Q: Do you know if anyone from Long Term Capital Management has read WHEN GENIUS FAILED? Have you heard from any of them?

A: Yes. Some of Meriwether’s former partners, who are partners with him now in a new venture, asked me to make changes because they thought sections of the book would be harmful to their future fund-raising efforts. We, of course,
carefully reviewed and re-reviewed the accuracy of everything in the book but followed a "let-the chips fall where they would" policy with regard to what the reverberations would be.

Q: Was there any way to predict the demise of LTCM by looking at their investment style in the 1990s? Was anyone paying attention?

A: No — they had been a big success in the [19]90s. That was part of the problem. Their models looked backward and, based on that prior success, they invested as though they thought they couldn’t lose.

Q: Could LTCM have done more effective damage control to save the fund or did events spiral too quickly?

A: No — that was also part of the problem. Being so self-confident they also got way too big in positions, meaning that once the trouble hit it was impossible to get out without rocking the market even more. They were trapped.

Q: John Meriwether’s September 1998 letter to investors (informing them of their incredible losses) was surprisingly optimistic. Do you think he was being disingenuous at the time?

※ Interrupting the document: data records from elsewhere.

DFT results

CdMg₂Ru [No. 44], in the Mg₂RuIn lattice | GGA-PBEsol | N(E) within ~0.2 eV of E_F 0.543 states/eV per atom | ⟨v_F⟩ 4.482 10⁵ m/s | orientationally averaged unscreened plasma frequency 4.404 eV | directionally averaged resistivity–mean free path product 12.58 10⁻¹⁶ Ω m²
AuScSe₂ [No. 160] | HLE17 | CBM effective mass 0.64 m0
Na2AgCl3 [Immm] | r2SCAN+rVV10 | hole eff. mass (directional harmonic avg.) 1.444 m0
Hf₂S₆Zr [No. 8] | GGA-PBEsol | CBM effective mass 0.53 m0
NiPt3Si8 [Pm-3m] | PET-OMAD-S (machine-learned potential) | atomic volume 15.2 Å³ per atom
LaPt2Zn3 [P6/mmm], on the lattice of SrPt2Zn3 | r²SCAN | (ρλ)_c 6.937 10⁻¹⁶ Ω m²
GaPt₂Ti [No. 194] | BLYP | theoretical band gap E_g 0.00 eV
Be2Cd2ZnHgS6 [Cm], +1.5% shear strain between [100] and [010] | BEEF-vdW | theoretical band gap E_g 1.33 eV
ZnGaAsO [Pca21] | HSE | CBM effective mass 0.12 m0
rocksalt yttrium(III) nitride [No. 225], -3% axial strain in the [001] direction | GGA-PBEsol (remark: without LO-TO splitting) | maximum zone-center phonon frequency (no LO-TO splitting) 315 cm⁻¹
CaSn3Se4 [Pm-3m] | r²SCAN | crystal density 5.461 g/cm3 | average nearest-neighbor distance 3.002 Å | cell parameter a 6.005 Å | average distance from Sn to its 6 nearest neighbors 3.002 Å | average distance from Ca to its 6 nearest neighbors 3.002 Å
disodium diselenide [No. 12] | r²SCAN | atomic volume 24.3 Å³ per atom
MoSnW [No. 139], (001) plane strained biaxially by +0.5% | GGA-PBEsol (remark: without LO-TO splitting) | maximum zone-center phonon frequency (no LO-TO splitting) 249 cm⁻¹
dicopper oxide [No. 63] | LDA (remark: doubtful: it includes the strain energy of another functional's geometry) | formation enthalpy -0.38 eV atom⁻¹ [expt.: Cu2O (cubic, Pn-3m): formation enthalpy -168.6 kJ/mol]
Al₂CdPd₉ [No. 164] | r2SCAN+rVV10 | formation enthalpy -0.49 eV atom⁻¹
CdCuMgSe₄Zn [No. 82] | r2SCAN+D3(BJ) (remark: doubtful: it includes the strain energy of another functional's geometry) | formation enthalpy -0.72 eV atom⁻¹
CsK2Sb [Fm-3m] | RPA@r2SCAN | formation enthalpy -0.54 eV atom⁻¹
W2SnS5Te [Cm] | r²SCAN (remark: doubtful: it includes the strain energy of another functional's geometry) | formation enthalpy -0.46 eV atom⁻¹
Al₂Cr [No. 191] | LDA | theoretical band gap E_g 0.00 eV
MoPd [No. 51] | GGA-PBEsol | crystal density 11.44 g/cm3 | average nearest-neighbor distance 2.706 Å | cell parameter a 4.430 Å | unit cell dimension b 2.706 Å | length of lattice vector c 4.900 Å | Mo-site bond length averaged over the 12 nearest neighbours 2.750 Å
Cd₄S₅Se₃Zn₄ [No. 156] | SCAN+rVV10 (remark: doubtful: it includes the strain energy of another functional's geometry) | formation enthalpy -0.77 eV atom⁻¹
P₄Sr [No. 14] | SCAN0 | theoretical band gap E_g 1.69 eV
La₆LuO₂Sc [No. 225], ε_biax = +1% in the (001) plane, all other strains zero | GGA-PBEsol (remark: without LO-TO splitting) | maximum zone-center phonon frequency (no LO-TO splitting) 333 cm⁻¹
CSi₅Y₈ [No. 82], (001) plane strained biaxially by +1.2% | HSEsol | atomic volume 23.1 Å³ per atom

DFT results

Calculations on trigonal ordered Ga0.625Al0.375Se0.625S0.375 in P3m1 with SevenNet-l3i5+D3(BJ) (machine-learned potential) yield a lowest zone-center optical phonon frequency (negative if imaginary) of 10.08 cm-1.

When ordered MgSnP₀.₅As₁.₅ (#5) is calculated with DFT-r2SCAN, the electron effective mass is 0.11 electron masses.
When ordered CaAuP₀.₅Sb₀.₅ (#156) (under 2 GPa pressure) is calculated with DFT-r2SCAN (remark: without LO-TO splitting), the highest zone-center phonon is 215 cm⁻¹.
When ordered Ge₀.₂₅Si₀.₇₅ (#59) (+3% biaxial strain parallel to (001), zero out-of-plane strain) is calculated with DFT-r2SCAN, the calculated band gap is 0.5 eV.
When ZnSi (#62) is calculated with r²SCAN+SOC, the volume is 17 Å³ per atom.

A: No. He believed his trades were good trades— that’s why he had gotten into them. As it turned out, they weren’t nearly so good as he thought — many have yet to recover. But that aside, he forgot that even good trades can go the
other way. This is what the book calls "the human factor." When people panic, markets don’t resemble what’s in a computer model. They go where the most nervous trader takes them.

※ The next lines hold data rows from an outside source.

First-principles data

| formula | symmetry | case | method | remark | computed widest gap near the Fermi level [eV] |
|---|---|---|---|---|---|
| SrCl4 | P-1 | point defect Te_Cl (site 3 of 4), 1 of 24 replaced | PBEsol0 | doubtful | 2.233 |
First-principles data

PET-OMat-S (machine-learned potential) predicts that MgTiNi₂ [Fm3̄m] has a polycrystalline longitudinal elastic wave velocity vl of 5.757 km s⁻¹, a transverse sound velocity vt of the polycrystalline aggregate of 2.949 km s⁻¹ and a Debye characteristic temperature from elastic data of 412.2 K.
DFT (LDA) predicts that GaBAsSb [I2₁2₁2₁] has a hole conductivity effective mass (directional harmonic mean) of 0.151 m_e.
DFT-PBEsol predicts that Mg₃HgSe₂Te₂ [R3m] has a C13 of 29.00 GPa, a C33 of 65.68 GPa, a C44 of 12.01 GPa, a Hill-averaged Poisson ratio of 0.355, a polycrystalline longitudinal elastic wave velocity vl of 3.549 km s⁻¹ and a transverse sound velocity vt of the polycrystalline aggregate of 1.684 km s⁻¹.
HSE12 gives NbOsBi [F-43m] (on the lattice of NbOsSb) (remark: without LO-TO splitting) a highest Γ-point phonon frequency of 212 1/cm.
r2SCAN+rVV10 gives CsLiMgS₂ [C2/m] a hole conductivity effective mass (directional harmonic mean) of 1.514 m_e.
DD-RSH-CAM predicts that Ca2ZnO3 [P21/m] has a calculated band gap Eg of 6.23 eV.
DFT-PBEsol gives Li₂LaScTe₄ [P2/m] a min. optical phonon freq. at Γ (imag. as negative) of 45.13 1/cm.
DFT-HSE06 predicts that La₃Y₃Li₃Mg₂Al [Imm2] has a formation enthalpy of -0.10 eV/atom.
MACE-MPA-0 (machine-learned potential) predicts that zinc blende CdTe [F4̄3m] (+0.8% [110] uniaxial strain) has an E_strained − E_unstrained of 0.239 meV atom⁻¹ and a stress along the uniaxial loading direction (positive for tension) of 0.259 GPa.
PBEsol+SOC predicts that Zr4FePd [P4/mmm] has a net magnetization of 0.14 μB per atom.
GW (G₀W₀@HSE06) gives LiHfPtTl [F4̄3m] a calculated Eg^dir of 2.267 eV.
DFT-PBEsol gives ScBiSbInO6 [R3] (at 2 GPa) a min. optical phonon freq. at Γ (imag. as negative) of 89.75 1/cm, a mean electronic dielectric constant ε∞ of 5.838, an orientationally averaged refractive index in the long-wavelength limit of 2.416 and an extraordinary minus ordinary refractive index of -0.119.
SOGGA predicts that MgPd₂Ga [P4/mmm] has a min. optical phonon freq. at Γ (imag. as negative) of 122.8 1/cm.
DFT-HSE06 gives NbFeNiSi₂ [I4̄m2] (fixed ZrFeNiSi₂ cell) a density of states within about 0.2 eV of the Fermi energy of 0.409 states/eV per atom.
DFT (LDA) gives GeSi₂ [C2/m] (remark: doubtful: it includes the strain energy of another functional's geometry) a formation enthalpy of 0.01 eV/atom.
BEEF-vdW predicts that Ga [R3̄m] has an atomic volume of 23.6 Å³ per atom. In experiments on Ga (Cmcm), the volume is 18.68 Å³/atom (257 K, diffraction).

Q: Why do you think the government has filed this incident away and refuses to address it in terms of regulation or legislation while Alan Greenspan simultaneously calls for less regulation?

A: We live in a time of unprecedented prosperity and bullishness. Regulations change (as during the New Deal) when times are bad. When times are good, nobody cares.

Q: The hubris you describe in WHEN GENIUS FAILED is more than most of us can imagine. Should the public treat Meriwether’s recent contrition (during interviews) as sincere?

A: You know, I wasn’t in the room. It’s certainly notable that he said nothing for two years and then issued a mea culpa two weeks before the book came out. But then, he has always been a private man. Perhaps he was being sincere but also self-interested — as are most of us most of the time.

Q: What is the lesson in WHEN GENIUS FAILED for the average American and investor?

Don’t believe the future will look like the past. History rhymes, as Twain said, it doesn’t repeat. Moreover, don’t think that more "sophisticated" investors possess some magic formula or key. They don’t, nor do all their computers and their "models." And finally, whenever someone is so confident that they run huge amounts of leverage—more than 30 times debt to equity in this case — run the other way. The one feature that does repeat, although in different forms, throughout financial history is that the people who get into trouble are the people who run up too much debt to survive a rainy day.

Q: Somehow it makes sense that LTCM was based in the secret, monied playground of Greenwich, Connecticut. Maybe a bunch of guys from Jersey would have handled this better.

A: Well I have a strong bias for Jersey guys, as you know. But I think what was important wasn’t the Greenwich locale per se but the partners’ distance from Wall Street. Seclusion fed the partners’ already inflated sense of superiority. If they had been rubbing elbows a little more with guys downtown, who knows?